Although this is less true now, the situation hasn’t changed dramatically. Of course, our history has affected our attitude towards our own country. The idea of the American Dream is really prevalent in the collective Colombian conscience, and moving to the U.S or Europe still appeals more than sticking around Colombia, where everything national is deemed dysfunctional, corrupt and inferior.
The country is changing and our perception of our country is changing. With the decline in violence over the last decade, Colombia has opened up to tourism and is now one of the most popular destinations for foreign backpackers. Colombia is ill-prepared for tourism, to say the least. We didn’t expect backpackers to flood-in, keen to explore previously forbidden territory. This has unveiled the magic of a country that is still in the process of discovering itself.
Colombia is 60% rainforest, most of which is impassable – there are towns and villages that you can only reach by boat and uncontacted tribes in the Amazon. There are ruins 500 years older than Machu Picchu and ancient pictographs painted rocks in the middle of Orinoquia. Whales come to give birth in the warm waters of the Pacific coast. Altiplanos, cloud forests and páramos spread across the extensive Andean mountains, which traverse the country in three parts. We have Caribbean beaches that you can only reach hiking through dense, humid jungle or crossing endless stretches of desert.

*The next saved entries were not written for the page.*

ZrSSe (P3m1); PET-OMat-S+D3(BJ) (machine-learned potential); Hill-averaged shear modulus G_H: 27.08 GPa; Hill-averaged Young's modulus: 66.41 GPa; single-crystal elastic constant C11: 122.0 GPa; single-crystal elastic constant C12: 29.66 GPa; single-crystal elastic constant C13: 13.06 GPa; single-crystal elastic constant C33: 48.86 GPa
face-centered cubic copper; DFT-LDA (remark: doubtful); Hill-averaged shear modulus G_H: 64.34 GPa; Hill-averaged Young's modulus: 173.8 GPa; single-crystal elastic constant C11: 238.1 GPa; single-crystal elastic constant C12: 172.0 GPa; single-crystal elastic constant C44: 100.3 GPa; polycrystalline Poisson's ratio ν (Hill average): 0.351 [expt.: shear modulus = 45 GPa (291 K), Young's modulus = 130 GPa (fcc), C11 = 168.4 GPa (single crystal, 300 K), C12 = 123 GPa (fcc, single crystal, 298 K), C44 = 75.3 GPa, Poisson's ratio = 0.35 (298 K)]
monoclinic YSc2N3 (P2/m); PET-OMAD-S (machine-learned potential); Hill-averaged shear modulus G_H: 143.2 GPa; Hill-averaged Young's modulus: 342.1 GPa; polycrystalline Poisson's ratio ν (Hill average): 0.195; longitudinal sound speed in the polycrystalline material: 8.694 km/s; aggregate shear-wave velocity V_S: 5.352 km/s; θ_D from elastic constants: 763.1 K
MgCdZn3Te5 (R3m); PET-OMat-S (machine-learned potential); Hill-averaged shear modulus G_H: 16.52 GPa; Hill-averaged Young's modulus: 43.39 GPa; single-crystal elastic constant C11: 61.17 GPa; single-crystal elastic constant C12: 29.07 GPa; single-crystal elastic constant C13: 23.52 GPa; single-crystal elastic constant C33: 73.80 GPa
cubic Ni4Mn3Al (Im-3m); MACE-MPA-0 (machine-learned potential); Hill-averaged shear modulus G_H: 56.61 GPa; Hill-averaged Young's modulus: 151.8 GPa; single-crystal elastic constant C11: 181.7 GPa; single-crystal elastic constant C12: 147.5 GPa; single-crystal elastic constant C44: 118.7 GPa
Li2CdSnGa2 (R3m); MACE-MPA-0 (machine-learned potential); Hill-averaged shear modulus G_H: 17.18 GPa; Hill-averaged Young's modulus: 44.33 GPa; single-crystal elastic constant C11: 59.76 GPa; single-crystal elastic constant C12: 22.88 GPa; single-crystal elastic constant C13: 22.48 GPa; single-crystal elastic constant C33: 62.01 GPa
sulvanite-type copper niobium sulfide; GGA-PBE; Hill-averaged shear modulus G_H: 24.64 GPa; Hill-averaged Young's modulus: 60.96 GPa; single-crystal elastic constant C11: 90.78 GPa; single-crystal elastic constant C12: 12.51 GPa; single-crystal elastic constant C44: 17.92 GPa
monoclinic SnSi5 (C2/m); PET-OMat-S (machine-learned potential); Hill-averaged shear modulus G_H: 46.80 GPa; Hill-averaged Young's modulus: 115.9 GPa; polycrystalline Poisson's ratio ν (Hill average): 0.238; estimated Vickers hardness (empirical correlation): 7.068 GPa; longitudinal sound speed in the polycrystalline material: 6.555 km/s; aggregate shear-wave velocity V_S: 3.841 km/s
orthorhombic InGa2PAs2 (Imm2); GFN1-xTB (tight binding); Hill-averaged shear modulus G_H: 29.08 GPa; Hill-averaged Young's modulus: 75.87 GPa; polycrystalline Poisson's ratio ν (Hill average): 0.304; estimated Vickers hardness (empirical correlation): 4.392 GPa; longitudinal sound speed in the polycrystalline material: 4.540 km/s; aggregate shear-wave velocity V_S: 2.408 km/s
trigonal ordered Si0.5Ge0.5 (P3m1); GFN1-xTB (tight binding); Hill-averaged shear modulus G_H: 37.69 GPa; Hill-averaged Young's modulus: 97.24 GPa; single-crystal elastic constant C11: 134.7 GPa; single-crystal elastic constant C12: 54.43 GPa; single-crystal elastic constant C13: 41.29 GPa
rhombohedral Rh3Si2Se2 (R-3m); SevenNet-l3i5 (machine-learned potential); Hill-averaged shear modulus G_H: 52.43 GPa; Hill-averaged Young's modulus: 137.2 GPa; single-crystal elastic constant C11: 161.2 GPa; single-crystal elastic constant C12: 66.34 GPa; single-crystal elastic constant C13: 68.87 GPa; single-crystal elastic constant C33: 434.4 GPa
VCrN2 (Pmm2); PET-OMat-S (machine-learned potential); Hill-averaged shear modulus G_H: 246.3 GPa; Hill-averaged Young's modulus: 607.7 GPa; polycrystalline Poisson's ratio ν (Hill average): 0.234; longitudinal sound speed in the polycrystalline material: 10.39 km/s; aggregate shear-wave velocity V_S: 6.127 km/s; θ_D from elastic constants: 998.9 K
monoclinic MgAl4GeN6 (Cm); PET-OMAD-S (machine-learned potential); Hill-averaged shear modulus G_H: 102.8 GPa; Hill-averaged Young's modulus: 258.6 GPa; polycrystalline Poisson's ratio ν (Hill average): 0.258; longitudinal sound speed in the polycrystalline material: 9.271 km/s; aggregate shear-wave velocity V_S: 5.295 km/s; θ_D from elastic constants: 790.0 K
rhombohedral ordered Mg0.2Cd0.8O (R3m); MACE-MPA-0 (machine-learned potential); Hill-averaged shear modulus G_H: 20.73 GPa; Hill-averaged Young's modulus: 57.84 GPa; single-crystal elastic constant C11: 120.4 GPa; single-crystal elastic constant C12: 67.91 GPa; single-crystal elastic constant C13: 73.59 GPa; single-crystal elastic constant C33: 165.7 GPa
tetragonal Ca2ZrTiO6 (P4/mmm), using the Pb2ZrTiO6 cell parameters; MACE-MPA-0 (machine-learned potential); Hill-averaged shear modulus G_H: 76.36 GPa; Hill-averaged Young's modulus: 193.0 GPa; single-crystal elastic constant C11: 237.2 GPa; single-crystal elastic constant C12: 101.3 GPa; single-crystal elastic constant C13: 72.85 GPa; single-crystal elastic constant C33: 258.4 GPa
antifluorite Rb2Te (Fm-3m); GGA-PBE; Hill-averaged shear modulus G_H: 5.51 GPa; Hill-averaged Young's modulus: 14.24 GPa; single-crystal elastic constant C11: 19.69 GPa; single-crystal elastic constant C12: 7.32 GPa; single-crystal elastic constant C44: 5.10 GPa
Ti (Fm-3m); GFN1-xTB (tight binding); Hill-averaged shear modulus G_H: 63.17 GPa; Hill-averaged Young's modulus: 166.9 GPa; single-crystal elastic constant C11: 226.3 GPa; single-crystal elastic constant C12: 119.5 GPa; single-crystal elastic constant C44: 70.65 GPa [expt.: Ti (hcp, P63/mmc): Young's modulus = 106 GPa; Ti (α (hcp), P63/mmc): shear modulus = 45.6 GPa (293 K)]
monoclinic C7Si5 (C2); PET-MAD-S 1.6 (machine-learned potential); Hill-averaged shear modulus G_H: 193.3 GPa; Hill-averaged Young's modulus: 455.3 GPa; polycrystalline Poisson's ratio ν (Hill average): 0.178; estimated Vickers hardness (empirical correlation): 29.19 GPa; longitudinal sound speed in the polycrystalline material: 12.39 km/s; aggregate shear-wave velocity V_S: 7.753 km/s
trigonal AlCu2InO4 (P-3m1); GGA-PBE; Hill-averaged shear modulus G_H: 46.98 GPa; Hill-averaged Young's modulus: 126.6 GPa; single-crystal elastic constant C11: 183.9 GPa; single-crystal elastic constant C12: 81.15 GPa; single-crystal elastic constant C13: 97.31 GPa
trigonal ordered InP0.5As0.5 (P3m1); GGA-PBEsol; Hill-averaged shear modulus G_H: 28.22 GPa; Hill-averaged Young's modulus: 73.09 GPa; single-crystal elastic constant C11: 101.5 GPa; single-crystal elastic constant C12: 44.69 GPa; single-crystal elastic constant C13: 31.83 GPa; single-crystal elastic constant C33: 115.3 GPa
rutile vanadium dioxide (P4_2/mnm); MACE-MPA-0 (machine-learned potential) (remark: doubtful: it relaxed to a cell whose proportions differ from the given one's by over 8%); Hill-averaged shear modulus G_H: 85.25 GPa; Hill-averaged Young's modulus: 225.3 GPa; single-crystal elastic constant C11: 272.8 GPa; single-crystal elastic constant C12: 166.8 GPa; single-crystal elastic constant C13: 169.7 GPa; single-crystal elastic constant C33: 344.6 GPa
monoclinic ordered Sn0.25Ge0.375Si0.375 (Pm); SevenNet-0 (machine-learned potential); Hill-averaged shear modulus G_H: 17.33 GPa; Hill-averaged Young's modulus: 47.16 GPa
tetragonal TeMoO6 (P4mm); MACE-MPA-0 (machine-learned potential); Hill-averaged shear modulus G_H: 89.56 GPa; Hill-averaged Young's modulus: 223.8 GPa; single-crystal elastic constant C11: 296.8 GPa; single-crystal elastic constant C12: 175.0 GPa; single-crystal elastic constant C13: 42.88 GPa; single-crystal elastic constant C33: 260.2 GPa
hexagonal K3As (potassium arsenide) (P6_3/mmc), using the K3P cell parameters; DFT-LDA; Hill-averaged shear modulus G_H: 10.79 GPa; Hill-averaged Young's modulus: 28.07 GPa; single-crystal elastic constant C11: 43.11 GPa; single-crystal elastic constant C12: 20.61 GPa; single-crystal elastic constant C13: 8.86 GPa; single-crystal elastic constant C33: 48.53 GPa
CsCdBr3 (Pm-3m), on the lattice of CsPbBr3; DFT-LDA; Hill-averaged shear modulus G_H: 8.54 GPa; Hill-averaged Young's modulus: 20.72 GPa; single-crystal elastic constant C11: 23.66 GPa; single-crystal elastic constant C12: 6.24 GPa; single-crystal elastic constant C44: 8.43 GPa; polycrystalline Poisson's ratio ν (Hill average): 0.213 [expt.: unstrained CsCdBr3 (hexagonal, P63/mmc): shear modulus = 7.7 GPa (G66 component)]
monoclinic ZrHfSiGe (Pm); PET-MAD-S 1.6 (machine-learned potential); Hill-averaged shear modulus G_H: 76.51 GPa; Hill-averaged Young's modulus: 191.6 GPa
orthorhombic SrIrCd4 (Pmma); PET-MAD-S 1.6 (machine-learned potential); Hill-averaged shear modulus G_H: 18.94 GPa; Hill-averaged Young's modulus: 50.58 GPa
tetragonal Ga2AlPAs2 (I-4m2); PET-OMAD-S (machine-learned potential); Hill-averaged shear modulus G_H: 37.21 GPa; Hill-averaged Young's modulus: 94.67 GPa; single-crystal elastic constant C11: 127.7 GPa; single-crystal elastic constant C12: 27.58 GPa; single-crystal elastic constant C13: 52.40 GPa; single-crystal elastic constant C33: 102.8 GPa
tetragonal Be3MnCoZn3 (P-4m2); MACE-MPA-0 (machine-learned potential); Hill-averaged shear modulus G_H: 53.90 GPa; Hill-averaged Young's modulus: 142.9 GPa; single-crystal elastic constant C11: 159.4 GPa; single-crystal elastic constant C12: 126.2 GPa; single-crystal elastic constant C13: 120.4 GPa; single-crystal elastic constant C33: 178.3 GPa
monoclinic TiTaAl6 (C2/m); PET-OMAD-S (machine-learned potential); Hill-averaged shear modulus G_H: 86.35 GPa; Hill-averaged Young's modulus: 206.0 GPa
cubic lead titanate; optB88-vdW; Hill-averaged shear modulus G_H: 95.20 GPa; Hill-averaged Young's modulus: 242.1 GPa; single-crystal elastic constant C11: 288.4 GPa; single-crystal elastic constant C12: 120.6 GPa; single-crystal elastic constant C44: 103.6 GPa [expt.: C11 = 234 GPa (cubic paraelectric, 783 K), C44 = 62 GPa (cubic paraelectric, 783 K); PbTiO3 (P4mm): Young's modulus = 81 GPa (298 K)]
rhombohedral boron nitride; r²SCAN+rVV10; Hill-averaged shear modulus G_H: 101.9 GPa; Hill-averaged Young's modulus: 248.1 GPa; single-crystal elastic constant C11: 933.7 GPa; single-crystal elastic constant C12: 203.2 GPa; single-crystal elastic constant C13: -0.77 GPa [expt.: BN (cubic, F-43m): shear modulus = 405 GPa (polycrystal, 298 K, binderless sintered, grain size 2-12 um); BN (phase not stated): Young's modulus = 33.8 GPa (ceramic, 298 K, perpendicular to grain)]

The biggest mistake foreigners make is believing that the the tropical climes of the Caribbean coast is the best that Colombia has to offer. In reality, Colombia’s true charm lies in its incredibly varied topography and ecosystems. It is the second most biodiverse country in the world, holding 10% of the world’s flora and fauna, and has the highest number of endemic species. Its ecological diversity is unrivalled, making Colombia a heaven for hikers, wildlife-lovers and adventurers.
With this new era of peace, the number of foreign tourists is soaring. But, more than anything, we hope that Colombians will take the opportunity to uncover the magic of their own country and redefine what it means to them – not drugs, violence and war, but beauty, nature and hope for the future.